The collation of the table is utf8mb4_0900_ai_ci, which is a NO_PAD collation.

The problem is, in InnoDB, the result of the comparison between '2' and '2 ' (a space followed the character 2) is equal (refer to the function innobase_mysql_cmp). Thus, the second insert statement reported "Duplicate entry".
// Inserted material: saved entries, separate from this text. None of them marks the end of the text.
Calculated properties

Formula & Symmetry & Method & Result & experimental value \\
\hline
Co3Ag3Cu & R3m & PET-OMat-S (machine-learned potential) & C44 32.82 GPa; Hill-averaged Poisson ratio 0.350; longitudinal sound velocity v$_l$ (polycrystalline) 4.383 km/s; transverse sound velocity v$_t$ of the polycrystalline aggregate 2.108 km/s; Θ$_D$ (elastic) 292.1 K & - \\
CaAlSi & I4$_1$md, no. 109 & SevenNet-0 (machine-learned potential) & C44 16.49 GPa; Hill-averaged Poisson ratio 0.339; longitudinal sound velocity v$_l$ (polycrystalline) 5.689 km/s; transverse sound velocity v$_t$ of the polycrystalline aggregate 2.806 km/s; Θ$_D$ (elastic) 333.8 K & - \\
Zr$_4$FeGa & P4/mcc, no. 124 & MACE-MPA-0 (machine-learned potential) & C44 29.98 GPa; Hill-averaged Poisson ratio 0.354; longitudinal sound velocity v$_l$ (polycrystalline) 4.439 km/s; transverse sound velocity v$_t$ of the polycrystalline aggregate 2.111 km/s; Θ$_D$ (elastic) 261.8 K & - \\
Ti$_2$TaC$_2$N & P$\bar{3}$m1, no. 164 & MACE-MPA-0 (machine-learned potential) & C44 192.0 GPa; Hill-averaged Poisson ratio 0.242; longitudinal sound velocity v$_l$ (polycrystalline) 8.141 km/s; transverse sound velocity v$_t$ of the polycrystalline aggregate 4.751 km/s; Θ$_D$ (elastic) 720.3 K & - \\
TiCo$_8$ & I4/mmm, no. 139 & PET-OMat-S (machine-learned potential) & C44 116.0 GPa; Hill-averaged Poisson ratio 0.306; longitudinal sound velocity v$_l$ (polycrystalline) 5.804 km/s; transverse sound velocity v$_t$ of the polycrystalline aggregate 3.070 km/s; Θ$_D$ (elastic) 455.6 K & - \\
NaLi$_3$B$_4$C$_4$ & P$\bar{6}$m2, no. 187 & PET-OMAD-S (machine-learned potential) & C44 49.80 GPa; maximum zone-centre vibrational frequency of the computational cell 1027 cm^-1; ΔE$_{mix}$ vs. P$\bar{6}$m2 NaBC and P$\bar{6}$m2 LiBC 35.48 meV atom⁻¹; Hill-averaged Poisson ratio 0.184 & - \\
CoPd$_2$PtSe$_6$ & R$\bar{3}$, no. 148 & PET-OMat-S (machine-learned potential) & C44 22.17 GPa; maximum zone-centre vibrational frequency of the computational cell 221.2 cm^-1; ΔE$_{mix}$ vs. R$\bar{3}$ CoPd$_3$Se$_6$ and R$\bar{3}$ CoPt$_3$Se$_6$ 28.20 meV atom⁻¹; Hill-averaged Poisson ratio 0.300; longitudinal sound velocity v$_l$ (polycrystalline) 3.223 km/s; transverse sound velocity v$_t$ of the polycrystalline aggregate 1.722 km/s & - \\
Pt$_4$PdAu & P4/mmm, no. 123 & PET-MAD-S 1.6 (machine-learned potential) & C44 39.17 GPa; Hill-averaged Poisson ratio 0.411; longitudinal sound velocity v$_l$ (polycrystalline) 3.538 km/s; transverse sound velocity v$_t$ of the polycrystalline aggregate 1.375 km/s; Θ$_D$ (elastic) 185.5 K & - \\
ScGa$_2$CrO$_6$ & R3, no. 146 & PET-OMat-S (machine-learned potential) & C44 76.67 GPa; maximum zone-centre vibrational frequency of the computational cell 634.8 cm^-1; Hill-averaged Poisson ratio 0.306; longitudinal sound velocity v$_l$ (polycrystalline) 7.467 km/s; transverse sound velocity v$_t$ of the polycrystalline aggregate 3.951 km/s; Θ$_D$ (elastic) 597.6 K & - \\
Hf$_2$ZrTiN$_4$ & R$\bar{3}$m, no. 166 & PET-MAD-S 1.6 (machine-learned potential) & C44 178.1 GPa; Hill-averaged Poisson ratio 0.246; longitudinal sound velocity v$_l$ (polycrystalline) 6.307 km/s; transverse sound velocity v$_t$ of the polycrystalline aggregate 3.659 km/s; Θ$_D$ (elastic) 539.4 K & - \\
Ta$_4$Nb$_5$ & I4/mmm, no. 139 & MACE-MPA-0 (machine-learned potential) & C44 7.72 GPa; Hill-averaged Poisson ratio 0.454; longitudinal sound velocity v$_l$ (polycrystalline) 4.056 km/s; transverse sound velocity v$_t$ of the polycrystalline aggregate 1.182 km/s; Θ$_D$ (elastic) 152.2 K & - \\
FePtCu$_2$ & I$\bar{4}$m2, no. 119 & EAM (force field) & C44 92.72 GPa; Hill-averaged Poisson ratio 0.373; longitudinal sound velocity v$_l$ (polycrystalline) 4.023 km/s; transverse sound velocity v$_t$ of the polycrystalline aggregate 1.811 km/s; Θ$_D$ (elastic) 266.1 K & - \\
AuAg$_2$S$_2$ & I4/mmm, no. 139 & MACE-MPA-0 (machine-learned potential) & C44 1.71 GPa; Hill-averaged Poisson ratio 0.392 & - \\
magnesium orthogermanate & P$\bar{3}$m1, no. 164 & SevenNet-0+D3(BJ) (machine-learned potential) & C44 60.85 GPa; maximum zone-centre vibrational frequency of the computational cell 768.2 cm^-1; Hill-averaged Poisson ratio 0.273; longitudinal sound velocity v$_l$ (polycrystalline) 7.049 km/s; transverse sound velocity v$_t$ of the polycrystalline aggregate 3.939 km/s; Θ$_D$ (elastic) 585.7 K & Mg2GeO4 (olivine structure, Pnma): longitudinal speed of sound = 7.4 km/s (polycrystal, bulk density 3.97 g/cm3), transverse speed of sound = 4.4 km/s (polycrystal, bulk density 4.028 g/cm3) \\
Ca3La4 & I4/mmm & MACE-MPA-0 (machine-learned potential) & C44 21.67 GPa; Hill-averaged Poisson ratio 0.227; longitudinal sound velocity v$_l$ (polycrystalline) 3.293 km/s; transverse sound velocity v$_t$ of the polycrystalline aggregate 1.957 km/s; Θ$_D$ (elastic) 189.8 K & - \\
PtPd$_4$Ag$_4$ & I4/mmm, no. 139 & PET-OMAD-S (machine-learned potential) & C44 79.39 GPa; Hill-averaged Poisson ratio 0.352; longitudinal sound velocity v$_l$ (polycrystalline) 4.253 km/s; transverse sound velocity v$_t$ of the polycrystalline aggregate 2.034 km/s; Θ$_D$ (elastic) 273.8 K & - \\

However, the select statement returned an empty set, which means, in MySQL server, the result of the comparison between '2' and '2 ' (a space followed the character 2) is not equal (refer to the function Arg_comparator::compare_string).

How to repeat:
create table t1 (a char(10), primary key(a)) charset=utf8mb4 collate=utf8mb4_0900_ai_ci;
insert into t1 values ('2');
insert into t1 values ('2 ');
select * from t1 where a = '2 ';

Suggested fix:
From the user's perspective, '2' and '2 ' are different in SELECT but not in INSERT. 
The function `innobase_mysql_cmp()` works as the NO_PAD collation described in official document(Trailing Space Handling in Comparisons) are recommended.
https://dev.mysql.com/doc/refman/8.0/en/charset-binary-collations.html?
[29 Apr 2022 4:58] MySQL Verification Team
Hello George qiao,

Thank you for the report and test case.

regards,
Umesh